Your goal
Starting at the line that contains "Zr3S4, Cmmm, DFT-r2SCAN, -, 0.00", output each line through the end of the data exactly, and nothing more.

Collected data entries
DFT results

According to optB88-vdW, Fe<sub>2</sub>PtNi (#10) has a magnetic moment of 1.58 μB/atom.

Computed values

gas-phase dissociative electron attachment e⁻ + GaH2Me → GaH2⁻ + CH3
functional: B2GP-PLYP-D3(BJ)//ωB97X-D3(BJ)
remark: not checked against measurements
thermodynamic threshold energy at 0 K: 2.11 eV

hydroxylated α-cristobalite SiO<sub>2</sub>(101) with 4.9 single silanols per nm², reaction O-Hf(OMe)3* + H2S → O-Hf(OMe)2(SH)* + MeOH (co-reactant's ligand exchange; following O-H* + Hf(OMe)4 → O-Hf(OMe)3* + MeOH; the grafted Hf is bonded to one O and one OH of the surface), 1.63 nm² cell
functional: ωB97M-V//r2SCAN+rVV10
remark: r2SCAN+rVV10 missed its lab check on barriers
surface reaction barrier from the adsorbed reactant, E<sub>act</sub>: 0.36 eV
apparent activation energy (TS relative to the separated reactants): -0.09 eV
energy barrier of the reverse surface reaction, from adsorbed products: 0.50 eV
overall barrier height, largest energy difference between any state and a later, higher one, counting desorption: 0.88 eV

amorphous 3:2:1 indium-gallium-zinc oxide, In atom (bonded to 5 O; 3.53 Å from the defect) at an O vacancy (charge +2; the missing O was bonded to 2 In, 1 Ga and 1 Zn; nearest metals Zn at 2.5 Å, In at 2.8 Å, Ga at 2.8 Å, In at 3.3 Å and In at 3.5 Å)
functional: HSE06 on r2SCAN geometries
remark: such values missed their lab check, which had only other elements; a learned potential made the glass; includes a lasting rearrangement of the glass; the sign means little, as η is near 1
indium-115 quadrupolar coupling C_Q: 167 MHz

Ru(0001) surface with a 1/4 ML p(2×2) oxygen adlayer in hcp hollow sites, surface Ru atom (bonded to H and 9 Ru, and to P of the adsorbate; 1.1 Å below the adsorbate-free surface's top heavy atom) beside reacted PH3 (split into PH2 (on Ru) and H (on Ru)), coverage 0.99 per nm²
functional: r2SCAN+rVV10
remark: other products may be lower
r(Ru-H): 1.78 Å
shortest Ru-Ru bond distance: 2.63 Å
max. Ru-Ru bond distance: 2.75 Å
Ru(surface)-P(adsorbate) bond distance: 2.28 Å

NbSi<sub>2</sub> [P6<sub>2</sub>22, no. 180], Si<sub>Nb</sub>
functional: r2SCAN + dilute-defect thermodynamics
remark: not checked against measurements
apparent activation energy of defect formation at 300 °C in the perfectly stoichiometric compound: 3.34 eV
apparent defect formation energy at 300 °C, 0.2 at.% excess Nb: 6.88 eV
apparent defect formation energy at 300 °C, 0.2 at.% excess Si: -0.01 eV

gas-phase reaction Ge2H6 → GeH3 + GeH3
functional: a collision-limit estimate on ωB97M-V//PBE0-D3(BJ)
remark: not checked against measurements
log10 of an upper bound on the high-pressure rate constant in s⁻¹ at 200 °C: -13.2
log10 of an upper bound on the high-pressure rate constant in s⁻¹ at 300 °C: -7.9
log10 of an upper bound on the high-pressure rate constant in s⁻¹ at 400 °C: -4.1

loss of one H atom from adsorbed CH<sub>2</sub>C(O)O to the Mo(110) surface, leaving CHC(O)O* and H*
functional: harmonic transition-state theory on optB88-vdW//rev-vdW-DF2
remark: the same calculation in rev-vdW-DF2 missed its lab check on barriers
log10(k<sub>1</sub>/s⁻¹), forward step, T = 200 °C: 2.9
log10(k<sub>1</sub>/s⁻¹), forward step, T = 300 °C: 4.8
log10(k<sub>1</sub>/s⁻¹), forward step, T = 400 °C: 6.2
common logarithm of the rate constant of the back reaction in s⁻¹ per site, at 300 °C and unit coverages: 3.8

BAs [F-43m, no. 216], in tension along [111], other stresses relaxed
functional: DFT (PBEsol)
true tensile stress σ at ε = 1%: 3.25 GPa
true tensile stress σ at ε = 2.5%: 7.87 GPa
true tensile stress σ at ε = 5%: 14.7 GPa
true tensile stress σ at ε = 7.5%: 20.4 GPa
true tensile stress σ at ε = 10%: 24.9 GPa
true tensile stress σ at ε = 12.5%: 27.9 GPa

| Crystal | Space group | Method | Heat of formation [eV/atom] |
|---|---|---|---|
| Zn2GeSnO6 | R3 | MACE-MPA-0+D3(BJ) (machine-learned potential) | -1.75 |
| NiCoFe2 | P4mm | GGA-PBEsol | 0.01 |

At the r2SCAN+rVV10 level, Ir(111) on In2O3(110) (bixbyite structure) shows a vertical distance across the interface of 1.77 Å.
According to r2SCAN+rVV10, Ir(001) on PbWO$_{4}$(001) has a vertical distance across the interface of 1.68 Å.
At the r2SCAN+rVV10 level, Tl(0001) on brookite-structured TiO$_{2}$(001) shows a vertical distance across the interface of 2.38 Å.
At the r2SCAN+rVV10 level, Pt(001) on corundum-structured Al$_{2}$O$_{3}$(01−12) shows a vertical distance across the interface of 2.05 Å.
According to r2SCAN+rVV10, Co(0001) on SnO$_{2}$(101) has a vertical distance across the interface of 1.49 Å.
According to r2SCAN+rVV10, Cd(0001) on Li$_{2}$CO$_{3}$(001) has a vertical distance across the interface of 2.99 Å.
According to r2SCAN+rVV10, Pd(111) on TiN(001) (rock salt structure) has a vertical distance across the interface of 2.29 Å.
At the r2SCAN+rVV10 level, Pb(111) on YVO$_{4}$(110) shows a vertical distance across the interface of 2.68 Å.
At the r2SCAN+rVV10 level, TiN(001) on ZrO2(111) (baddeleyite structure) shows a vertical distance across the interface of 1.93 Å.
According to r2SCAN+rVV10, Cu(111) on baddeleyite-structured HfO$_{2}$(111) has a vertical distance across the interface of 1.64 Å.
According to r2SCAN+rVV10, RuAl(110) on Y$_{2}$O$_{3}$(110) has a vertical distance across the interface of 2.14 Å.
According to r2SCAN+rVV10, Ni(001) on baddeleyite-structured HfO$_{2}$(111) has a vertical distance across the interface of 1.71 Å.
At the r2SCAN+rVV10 level, Bi(0001) on baddeleyite-structured ZrO$_{2}$(−111) shows a vertical distance across the interface of 2.29 Å.
According to r2SCAN+rVV10, Pt(111) on baddeleyite-structured HfO$_{2}$(001) has a vertical distance across the interface of 1.74 Å.
According to r2SCAN+rVV10, Ir(001) on SrHfO3(001) (orthorhombic perovskite structure) has a vertical distance across the interface of 1.95 Å.
According to r2SCAN+rVV10, Sb(0001) on La$_{2}$O$_{3}$(0001) has a vertical distance across the interface of 2.95 Å.
At the r2SCAN+rVV10 level, Ni(001) on LaInO$_{3}$(100) shows a vertical distance across the interface of 1.50 Å.
At the r2SCAN+rVV10 level, Cu(111) on anatase-structured TiO$_{2}$(001) shows a vertical distance across the interface of 1.49 Å.
At the r2SCAN+rVV10 level, Cr(110) on KCl(001) (rock salt structure) shows a vertical distance across the interface of 2.43 Å.
At the r2SCAN+rVV10 level, Ag(001) on NbN(110) shows a vertical distance across the interface of 2.19 Å.
At the r2SCAN+rVV10 level, Sn(100) on quartz-structured SiO$_{2}$(0001) shows a vertical distance across the interface of 3.45 Å.
At the r2SCAN+rVV10 level, Ag(111) on WO$_{3}$(−101) shows a vertical distance across the interface of 1.72 Å.
According to r2SCAN+rVV10, Cu(001) on BaO(001) has a vertical distance across the interface of 2.46 Å.
According to r2SCAN+rVV10, Cd(0001) on Hf-ended SrHfO$_{3}$(101) has a vertical distance across the interface of 2.55 Å.
At the r2SCAN+rVV10 level, Ba(110) on Sc$_{2}$O$_{3}$(110) shows a vertical distance across the interface of 2.25 Å.
At the r2SCAN+rVV10 level, Ag(111) on TeO$_{2}$(100) shows a vertical distance across the interface of 2.53 Å.
According to r2SCAN+rVV10, V(110) on MgO(001) (rock salt structure) has a vertical distance across the interface of 2.32 Å.
At the r2SCAN+rVV10 level, Ga(010) on rock salt-structured TaN(110) shows a vertical distance across the interface of 2.10 Å.
At the r2SCAN+rVV10 level, TiN(001) on Sc$_{2}$O$_{3}$(110) shows a vertical distance across the interface of 1.97 Å.
At the r2SCAN+rVV10 level, Ni(111) on TaN(110) (rock salt structure) shows a vertical distance across the interface of 2.01 Å.
At the r2SCAN+rVV10 level, K(110) on YOF(0001) shows a vertical distance across the interface of 2.63 Å.
At the r2SCAN+rVV10 level, CuPd(110) on Sr2TiO4(001) (K2NiF4 structure) shows a vertical distance across the interface of 2.40 Å.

We ran CAM-B3LYP on Rb2ZrBr6 [I4/m] and found that its computed largest gap near EF is 6.867 eV and its computed electronic gap between occupied and empty levels is 6.867 eV.
When K2TlInO4 [P2/m] is calculated with HSE06, the computed largest gap near EF is 2.552 eV and the computed electronic gap between occupied and empty levels is 2.552 eV.
When a neutral Te vacancy defect (Vac_Te) (next to 2 Cd and 2 Hg) in CdHg4Se3Te2 [Cm] (cell size N_atoms = 30) is calculated with r2SCAN+D3(BJ), the computed largest gap near EF is 0.455 eV and the computed electronic gap between occupied and empty levels is 0.455 eV.
We ran HSE06 on a neutral Te-on-S antisite (Te_S) (site 2 of 2) in ordered ZnS0.75Te0.25 [P-4m2] (cell size N_atoms = 32) and found that its computed largest gap near EF is 2.172 eV and its computed electronic gap between occupied and empty levels is 2.172 eV.
We ran r²SCAN on a Mo dopant on a vanadium site (Mo_V) in NaAgV2O4F4 [P2/c] (site fraction 1/8) (remark: doubtful) and found that its computed largest gap near EF is 1.288 eV.
We ran HSE06 on a P dopant on a S site (P_S) in Pb4SSe2Te [P4/mmm] (site fraction 1/4) and found that its computed largest gap near EF is 0.368 eV and its computed electronic gap between occupied and empty levels is 0.000 eV.
When In3GaN4 [Cm] is calculated with HSE06, the computed largest gap near EF is 1.061 eV and the computed electronic gap between occupied and empty levels is 1.061 eV.
We ran DD-PBE0 on InGaPAs [P2221] and found that its computed largest gap near EF is 0.847 eV and its computed electronic gap between occupied and empty levels is 0.847 eV.
When SrGa2S4 [Cccm] is calculated with HSE06, the computed largest gap near EF is 3.866 eV and the computed electronic gap between occupied and empty levels is 3.866 eV. In the lab, SrGa2S4 (orthorhombic, Fddd) shows a band gap of 4.4 eV.
We ran HSE06 on an In dopant on a Hf site (In_Hf) in a sheet of HfSHBr (site fraction 1/9) and found that its computed largest gap near EF is 3.002 eV and its computed electronic gap between occupied and empty levels is 0.000 eV.
When a P dopant on an O site (P_O) (site 1 of 2) in La2PbTiO6 [R3] (site fraction 1/24) is calculated with WC, the computed largest gap near EF is 1.032 eV and the computed electronic gap between occupied and empty levels is 0.451 eV.
When Pd2AgS3 [P-3m1] is calculated with HISS, the computed largest gap near EF is 0.994 eV and the computed electronic gap between occupied and empty levels is 0.994 eV.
Calculated properties

According to DFT (PBE), FeBe3 in Pm-3m has a theoretical density of 4.03 g/cm^3, a signed distance to the hull of all other phases (positive above) of 3 meV per atom, a cohesive energy of 4.23 eV atom⁻¹ and a Fermi-level density of states of 0.28 per eV per atom.
According to r2SCAN+rVV10, Ba2CaBi2 in Cmc21 has a theoretical density of 5.61 g/cm^3, a signed distance to the hull of all other phases (positive above) of 1 meV per atom and a cohesive energy of 3.51 eV atom⁻¹.
According to r2SCAN+U, SrLaCoFeO6 in R3 has a theoretical density of 6.37 g/cm^3 and a signed distance to the hull of all other phases (positive above) of 1 meV per atom.
At the DFT (PBE) level, Hf2Os3Sb2 in R3m shows a theoretical density of 14.79 g/cm^3, a signed distance to the hull of all other phases (positive above) of 121 meV per atom, a cohesive energy of 6.46 eV atom⁻¹ and a Fermi-level density of states of 0.01 per eV per atom.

First-principles data

Compound  Space group  Case  Functional  Remark  Result
RhAl6Ge2  P-62m  (10-10) surface, 11.6 Å film  MS-B86bl  doubtful: it includes the strain energy of another functional's geometry  E_surf 0.83 J/m2
In4AlAs2Sb3  Imm2  (100) surface, 4.4 Å film  EV93  -  IP 4.44 eV
paramontroseite vanadium(IV) oxide  -  substitutional Mn impurity at the vanadium site, doped with 25% manganese  rSCAN  -  D(E) averaged from about 0.4 eV below to about 0.4 eV above E_F 0.319 states/eV per atom; near-E_F spin polarization 97.66 %; total magnetization of the cell 6 μ_B; maximum local spin moment 3.015 μ_B
Cs4Mg2Cd2Sb3As  Fmm2  -  DFT (LDA)  -  V/N 32.4 Å3/atom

First-principles data

| crystal | space group | case | method | remark | computed band gap [eV] | measured |
|---|---|---|---|---|---|---|
| ZnSe | - | (110) face, thickness t = 4.0 Å | DFT (PBE) | - | 2.4 | bulk ZnSe (cubic, F-43m): band gap = 2.8 eV |
| orthorhombic BaBr$_{2}$ | - | (001) face, thickness t = 14.8 Å | PBE0@PBE | - | 6.3 | - |
| B$_{2}$NP | R3m, #160 | (11$\bar{2}$0) face, thickness t = 7.2 Å | DFT (PBEsol) | doubtful: the gap is so narrow that the bands may be crossed or inverted | 0.1 | - |
| NiGa$_{2}$S$_{4}$ | P$\bar{3}$m1, #164 | - | PBE+D2 | not the ground state; doubtful: the gap is so narrow that the bands may be crossed or inverted | 0.1 | band gap = 1.6 eV (0 K, indirect absorption edge against temperature) |
| CuPt-ordered GaAlAs2 | R3m | - | WC | - | 0.5 | - |
| ordered ZnS$_{0.75}$Te$_{0.25}$ | Amm2, #38 | - | DFT (PBE) | - | 0.6 | - |
| ordered Si$_{0.5}$Ge$_{0.25}$Sn$_{0.25}$ | P3m1, #156 | (11$\bar{2}$0) face, H-terminated 8.1 Å slab | DFT (PBEsol) | - | 1.3 | - |
| MoSeTe | Cm, #8 | two-dimensional (2D) nanosheet, 1 ML | HSE06@PBE | - | 1.9 | - |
Mo2Ba3O8 (C2, no. 5) was studied in r²SCAN+U, where its largest atom-resolved magnetic moment equals 0.42 μ_B, its magnetisation μ0M equals 0.00 T and its magnetic energy difference ΔE = E_other − EFM (lowest-energy other order) equals -1 meV per magnetic atom.

WCrTe4 (P-6m2, no. 187) was studied in r²SCAN+rVV10, where its largest atom-resolved magnetic moment equals 2.85 μ_B, its magnetisation μ0M equals 0.00 T, its magnitude of the spin polarisation of the Fermi-level density of states equals 0.00 % and its magnetic energy difference ΔE = E_other − EFM (lowest-energy other order) equals -149.4 meV per magnetic atom.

First-principles data

HSE06 run on In2AlGaB2P6 (space group #1) finished: highest zone-centre vibration of the computed cell = 711.2 cm⁻¹, energy of mixing from InGaBP3 and InAlBP3 in the Cm structure = 0.018 meV/atom
PBEsol run on BaMgIn2Ge (space group #44) finished: lowest optical phonon at the zone centre (negative if imaginary) = 15.61 cm⁻¹, electron-phonon coupling constant λ = 0.629, electrons' mean free path at 300 K = 3.643 nm
r²SCAN run on In3AsN2 (space group Cmc21) finished: density = 6.530 g/cm³, mean distance to the nearest neighbour = 2.253 Å, lattice constant a = 11.39 Å, lattice constant b = 6.529 Å, lattice constant c = 6.119 Å, mean distance from N to its 4 nearest neighbours = 2.183 Å
PBEsol run on SrPb3Te4 (space group #65) finished: bulk modulus = 42 GPa
r2SCAN+rVV10 run on Hf4Ir4Bi3Sb (space group #215) finished: volume = 21.5 Å³/atom
HSE06 run on Ba6Se3TeS2 (space group #12) (remark: without LO-TO splitting) finished: top optical phonon = 181 cm-1
HISS+SOC run on SnSi6C7 (space group #160) finished: calculated band gap = 2.00 eV
r²SCAN run on Sr2BiNbO6 (space group #12) finished: mean electron mass = 0.50 m_e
Simulation summary

| Crystal | Space group | System | Functional | Theoretical energy band gap [eV] |
|---|---|---|---|---|
| ScGe<sub>2</sub>SbSe<sub>5</sub> | #156 | two-dimensional structure, 1 layer | vdW-DF-C09 | 0.84 |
Calculated properties

formula; symmetry; system; functional; remark; result
C9H4Cl3IO; P-1; at 3 GPa; r2SCAN+D3(BJ)-ATM; -; orientationally averaged effective hole mass (harmonic average) 2.142 mₑ
Ca2CoPdZn; Imm2; in the Ca2IrPdZn lattice; PBEsol+DMFT; -; "largest paramagnetic-state d-shell local moment at long times 0.518 μB; maximum equal-time d-shell moment 1.340 μB; quasi-particle mass in units of the bare band mass 1.676"
TiCo; Pnma; -; HISS; doubtful: it relaxed to a cell whose proportions differ from the given one's by over 8%; volume 12.7 A^3/atom
CoRhCl6; R-3; -; optPBE-vdW; -; "mean density of states in a window of roughly ±0.2 eV centred on EF 0.914 states/eV per atom; spin polarisation in the vicinity of the Fermi level -30.03 %; largest atomic spin magnetic moment 2.442 μB"
Cd3SbCl3; Pm; -; r2SCAN; -; "orientationally averaged effective hole mass (harmonic average) 0.268 mₑ; G_Hill 6.61 GPa; aggregate Young's modulus Y (VRH) 17.31 GPa; Poisson's ratio (Hill) 0.309; longitudinal wave velocity of the polycrystalline aggregate 2.440 km/s"
Pb2Sn3HgTe6; C2/m; -1.6% axial strain in the [010] direction; PBEsol; -; calculated Eg 0.00 eV
Mn2SnSe4; I-42m; on the lattice of Mn2GeSe4; r2SCAN; doubtful: it relaxed to a cell whose proportions differ from the given one's by over 8%; incompressibility 34 GPa
ZnWSe4; Pnc2; -; r2SCAN; doubtful: it includes the strain energy of another functional's geometry; energy relative to the P2/c ordering 29.96 meV per atom
ZrFeH; Pmma; -; PBEsol; -; frequency of the lowest Γ-point optical mode (negative values denote imaginary frequencies) 137.1 cm-1
HfTaSeTe3; Pm; +1% biaxial strain in the (001) plane; HISS; -; calculated Eg 0.00 eV
TiGa2; Cmmm; -1.2% axial strain in the [010] direction; WC; -; mean density of states in a window of roughly ±0.2 eV centred on EF 0.393 states/eV per atom
D03 Ni3Sn; -; -; r2SCAN; -; "mean density of states in a window of roughly ±0.2 eV centred on EF 0.675 states/eV per atom; average Fermi velocity 4.857 10⁵ m/s"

{"formula": "tetragonal YTi₃Se", "sg": "No. 129", "xc": "HSE06", "theoretical VBM–CBM gap [eV]": 0.0}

First-principles data

formula, space group, functional, remark, magnetic moment [μB/atom]
Zr3S4, Cmmm, DFT-r2SCAN, -, 0.00
Ba5O4, "I4/m, #87", DFT-r2SCAN, -, 0.00
stannite Ag2ZnSiS4, -, DFT-r2SCAN, -, 0.00
CaMn4O8, "P2_1/c, #14", DFT-HSE06, -, 0.00
SrAu3In3, "Pmmn, #59", DFT-r2SCAN, -, 0.00
BaBiZnF7, "P2_1/c, #14", r²SCAN+rVV10, -, 0.00
Pr3In2Sn3, "Cmcm, #63", DFT-r2SCAN, 4f moments left out, 0.00
Al2SeO6, "Pnnm, #58", DFT-HSE06, -, 0.00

Answer to this problem
Zr3S4, Cmmm, DFT-r2SCAN, -, 0.00
Ba5O4, "I4/m, #87", DFT-r2SCAN, -, 0.00
stannite Ag2ZnSiS4, -, DFT-r2SCAN, -, 0.00
CaMn4O8, "P2_1/c, #14", DFT-HSE06, -, 0.00
SrAu3In3, "Pmmn, #59", DFT-r2SCAN, -, 0.00
BaBiZnF7, "P2_1/c, #14", r²SCAN+rVV10, -, 0.00
Pr3In2Sn3, "Cmcm, #63", DFT-r2SCAN, 4f moments left out, 0.00
Al2SeO6, "Pnnm, #58", DFT-HSE06, -, 0.00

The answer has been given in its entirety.